One of the state court judges noted that without a lawyer, too many people now come into court behaving and talking badly—disrespecting the process, each other, and the judicial context. The internet has been a bad influence on people's attitudes, civility, and behavior.  Other state and federal judges concurred.

Court is not a place where you have a family-style argument with the people on the other side of your lawsuit. You are there because you could not work it out or could not be civil to each other before. Now you require a referee (a judge) and a ruler. And you do not want to annoy the person who is going to decide your case.

Be quiet. Listen. Behave. Be civil.

The federal judge made several interesting observations.  A judge needs to be willing to listen and to be open to the facts. Would you want your case decided where the other side just makes stuff up, no proof, no documents, no facts? The facts and a good argument can change a point of view about a case. Cases and decisions are fact-based, and a judge listens to both sides. Court is not a free-for-all.  Litigants, attorneys and judges all need a structure that is uniform, predictable, and fair to the parties without favoritism of one over the other. These are the ideals, the standards that legal professionals strive for day after day.

The local chief federal judge read from the Preamble to the U.S. Constitution and discussed the document. The Preamble is an introduction and statement of purpose. It provides context to the Articles and Bill of Rights that follow.

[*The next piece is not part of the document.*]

Formula	System	Method	Remark	Result
thermal ALD of Mo on Mo(110) from Mo((CH3)3CN)2(N(CH3)2)2, then B2H6	doses: 10 Pa for 2 s then 100 Pa for 10 s, with 5 s purges	a mean-field microkinetic model on RPBE//rev-vdW-DF2 (worse than guessing on published processes)	this model missed its lab check; the model has no sink for the precursor's carbon, so any that stays limits growth; saturation is unsure, as dense layers rebuild the surface; no growth of Mo, with solid MoB2 favoured; that may be false, as this functional puts deposition too far uphill	net Mo growth per cycle at 100 °C 0.00 atoms/nm²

"We the People of the United States, in Order to form a more perfect Union,

establish Justice,

insure domestic Tranquility,

provide for the common defense,

promote the general Welfare, and

secure the Blessings of Liberty to ourselves and our Posterity,

do ordain and establish this Constitution for the United States of America."



The rule of law and an independent judiciary are foundations of this country, this nation as a people. It is what unites us as a country.

I quoted back to one of the federal judges the observation of an engineer friend: What engineers and lawyers share in common is an appreciation for process.

The judicial process is a learning experience for judges, the ones that are open to listen, open to the facts—as they should be. Lawyers are educators as well. And judges decide after listening and being educated about the specifics of the case.

As a judge early in my court career said to us as opposing attorneys in a case, “What is sauce for the goose, is sauce for the gander.” (Hon. Ted Dachenhausen, J.S.C.). Things cut both ways. If you want it this way once, you will get it that way the next time even when you don’t want it. The same rule applies in the same or similar situations.

Our system of law works on principles. They help make law and our personal behavior and societal conduct predictable, safe, and civil.